Work item: According to the paper abstract on houses and citizens in Azerbaijan, what is private residential property seen as a prerequisite for today?

On houses, citizens and proper persons: politics and everyday life in past and present Azerbaijan  
Sascha Roth (Max Planck Institute for Social Anthropology)

Paper short abstract:

This paper investigates the impacts of the Soviet housing regime on contemporary constructions of national values, morality and ‘leading a good life’ in urban Azerbaijan. It argues for the crucial albeit neglected role of urban housing in understanding state politics and citizens’ everyday life.

Paper long abstract:

The aim of this paper is to demonstrate the heuristic value of the house and the relevance of anthropological theory in the context of urban post-/Soviet societies, politics and economies. By drawing on ethnographic and archival data from urban Baku in Azerbaijan, I argue that the house constitutes a central category for the analysis of transformation processes in people's everyday life and state politics. In contemporary and Soviet Azerbaijan, the house can be understood as a 'total social fact' that is of equally crucial importance for citizens' and the state's vision of a proper person and citizen. For Azerbaijanis, the house embodies 'traditional' socio-cultural values and is strongly connected to issues like marriage, family and patrilineal continuity. Furthermore, houses have regained significance for economic prosperity and objectify social status. Generally, having private residential property is seen today as a prerequisite for marriage and has become the basic resource for the reproduction of social and moral values. However, instead of a one-sided, ahistorical cultural interpretation of houses' contemporary importance, my historically-informed ethnography points to the prevalent impact of the Soviet housing regime. In that context, specific registration and mass housing policies made housing the legal basis for all kinds of citizenship and social entitlements. Housing became the main criteria for citizens being recognized as proper persons. I ask, therefore, in how far the Soviet state itself can be understood as a "government of the house" and how it influenced the role of housing in the postsocialist era.

Source material:

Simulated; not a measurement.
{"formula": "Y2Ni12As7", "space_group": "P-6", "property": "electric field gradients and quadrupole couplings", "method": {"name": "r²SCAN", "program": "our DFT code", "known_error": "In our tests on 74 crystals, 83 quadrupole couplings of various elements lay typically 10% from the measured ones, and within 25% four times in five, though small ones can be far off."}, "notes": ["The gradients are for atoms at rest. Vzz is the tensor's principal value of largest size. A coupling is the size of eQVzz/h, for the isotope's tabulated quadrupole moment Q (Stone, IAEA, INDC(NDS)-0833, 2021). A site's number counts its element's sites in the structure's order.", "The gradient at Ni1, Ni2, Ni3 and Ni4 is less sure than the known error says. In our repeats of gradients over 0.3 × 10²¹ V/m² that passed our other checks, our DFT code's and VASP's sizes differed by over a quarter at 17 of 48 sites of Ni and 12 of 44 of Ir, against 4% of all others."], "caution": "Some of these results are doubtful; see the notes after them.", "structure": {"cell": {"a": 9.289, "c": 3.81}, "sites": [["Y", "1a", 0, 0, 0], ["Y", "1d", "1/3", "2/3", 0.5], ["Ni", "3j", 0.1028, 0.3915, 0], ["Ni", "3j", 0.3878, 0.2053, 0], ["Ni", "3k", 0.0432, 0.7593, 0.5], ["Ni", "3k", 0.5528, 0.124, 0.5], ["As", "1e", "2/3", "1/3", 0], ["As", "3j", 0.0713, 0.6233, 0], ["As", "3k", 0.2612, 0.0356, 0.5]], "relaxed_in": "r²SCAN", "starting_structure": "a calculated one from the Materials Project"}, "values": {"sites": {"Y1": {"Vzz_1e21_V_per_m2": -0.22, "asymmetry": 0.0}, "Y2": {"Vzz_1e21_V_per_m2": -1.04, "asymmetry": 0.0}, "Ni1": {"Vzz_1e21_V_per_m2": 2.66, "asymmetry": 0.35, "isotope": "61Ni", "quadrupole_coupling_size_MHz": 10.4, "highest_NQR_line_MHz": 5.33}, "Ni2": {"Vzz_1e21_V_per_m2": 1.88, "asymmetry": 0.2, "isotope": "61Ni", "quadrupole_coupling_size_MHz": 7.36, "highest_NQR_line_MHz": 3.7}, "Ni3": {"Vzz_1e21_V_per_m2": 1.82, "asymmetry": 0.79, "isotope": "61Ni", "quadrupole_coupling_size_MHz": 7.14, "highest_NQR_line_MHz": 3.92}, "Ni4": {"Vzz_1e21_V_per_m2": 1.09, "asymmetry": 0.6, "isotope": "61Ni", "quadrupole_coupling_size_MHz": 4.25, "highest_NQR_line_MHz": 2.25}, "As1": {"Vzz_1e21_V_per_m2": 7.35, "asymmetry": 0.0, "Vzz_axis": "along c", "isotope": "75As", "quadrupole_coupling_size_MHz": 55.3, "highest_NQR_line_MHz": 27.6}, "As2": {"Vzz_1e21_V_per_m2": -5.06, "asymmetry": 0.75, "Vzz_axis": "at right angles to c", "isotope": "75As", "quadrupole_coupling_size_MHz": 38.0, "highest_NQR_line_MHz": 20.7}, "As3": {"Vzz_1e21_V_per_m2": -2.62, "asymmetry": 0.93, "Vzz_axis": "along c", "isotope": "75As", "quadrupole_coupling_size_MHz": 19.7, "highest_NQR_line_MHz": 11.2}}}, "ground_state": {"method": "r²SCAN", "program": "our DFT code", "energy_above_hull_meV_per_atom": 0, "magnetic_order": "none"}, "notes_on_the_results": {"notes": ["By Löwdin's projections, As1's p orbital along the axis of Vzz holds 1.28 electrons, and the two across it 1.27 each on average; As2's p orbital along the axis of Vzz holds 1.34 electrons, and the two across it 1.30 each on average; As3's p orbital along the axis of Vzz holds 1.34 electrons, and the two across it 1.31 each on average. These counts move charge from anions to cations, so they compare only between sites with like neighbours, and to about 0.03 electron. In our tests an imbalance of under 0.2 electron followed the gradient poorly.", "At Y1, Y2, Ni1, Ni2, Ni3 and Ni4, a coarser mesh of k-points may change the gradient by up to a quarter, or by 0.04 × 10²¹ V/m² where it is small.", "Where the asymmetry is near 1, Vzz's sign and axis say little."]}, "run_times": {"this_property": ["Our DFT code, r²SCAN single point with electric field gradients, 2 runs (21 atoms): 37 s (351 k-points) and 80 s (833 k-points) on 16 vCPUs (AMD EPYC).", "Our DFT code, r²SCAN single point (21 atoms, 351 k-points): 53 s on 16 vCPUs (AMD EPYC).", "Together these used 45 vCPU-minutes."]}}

==

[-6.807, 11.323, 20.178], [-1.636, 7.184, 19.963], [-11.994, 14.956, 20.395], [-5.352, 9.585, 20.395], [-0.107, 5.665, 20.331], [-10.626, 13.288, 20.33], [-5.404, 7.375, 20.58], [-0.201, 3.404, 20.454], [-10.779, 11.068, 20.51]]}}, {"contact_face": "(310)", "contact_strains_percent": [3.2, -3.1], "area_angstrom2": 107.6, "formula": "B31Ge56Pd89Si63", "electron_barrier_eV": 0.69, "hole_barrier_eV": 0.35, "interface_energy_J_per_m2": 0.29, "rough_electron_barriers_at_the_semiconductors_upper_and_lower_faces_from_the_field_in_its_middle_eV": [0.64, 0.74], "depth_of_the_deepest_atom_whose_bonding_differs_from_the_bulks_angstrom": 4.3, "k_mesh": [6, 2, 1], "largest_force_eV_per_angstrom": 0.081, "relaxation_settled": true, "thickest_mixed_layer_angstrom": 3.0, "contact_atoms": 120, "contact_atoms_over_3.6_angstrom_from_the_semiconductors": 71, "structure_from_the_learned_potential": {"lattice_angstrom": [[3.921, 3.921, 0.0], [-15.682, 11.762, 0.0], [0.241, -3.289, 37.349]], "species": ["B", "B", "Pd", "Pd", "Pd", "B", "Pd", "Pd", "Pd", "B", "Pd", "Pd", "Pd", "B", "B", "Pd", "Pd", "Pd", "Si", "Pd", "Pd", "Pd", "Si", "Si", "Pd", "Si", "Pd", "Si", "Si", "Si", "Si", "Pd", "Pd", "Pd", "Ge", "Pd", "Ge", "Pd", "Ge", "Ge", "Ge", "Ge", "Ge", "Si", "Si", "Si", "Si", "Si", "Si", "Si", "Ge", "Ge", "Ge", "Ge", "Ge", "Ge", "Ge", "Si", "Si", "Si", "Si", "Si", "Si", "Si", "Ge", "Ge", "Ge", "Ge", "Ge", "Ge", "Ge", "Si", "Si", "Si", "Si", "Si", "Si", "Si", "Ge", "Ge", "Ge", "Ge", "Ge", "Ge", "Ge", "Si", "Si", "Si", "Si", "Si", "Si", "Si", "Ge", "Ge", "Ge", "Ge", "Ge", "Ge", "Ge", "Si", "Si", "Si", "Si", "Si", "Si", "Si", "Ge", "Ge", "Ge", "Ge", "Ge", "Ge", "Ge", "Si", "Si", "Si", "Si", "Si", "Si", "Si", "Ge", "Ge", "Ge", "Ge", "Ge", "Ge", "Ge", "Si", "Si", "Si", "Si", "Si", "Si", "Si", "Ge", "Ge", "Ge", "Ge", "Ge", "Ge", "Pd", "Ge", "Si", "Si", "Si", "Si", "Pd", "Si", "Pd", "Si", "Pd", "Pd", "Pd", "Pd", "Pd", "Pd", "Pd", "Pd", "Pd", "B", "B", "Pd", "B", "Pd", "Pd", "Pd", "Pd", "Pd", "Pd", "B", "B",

Output: Marriage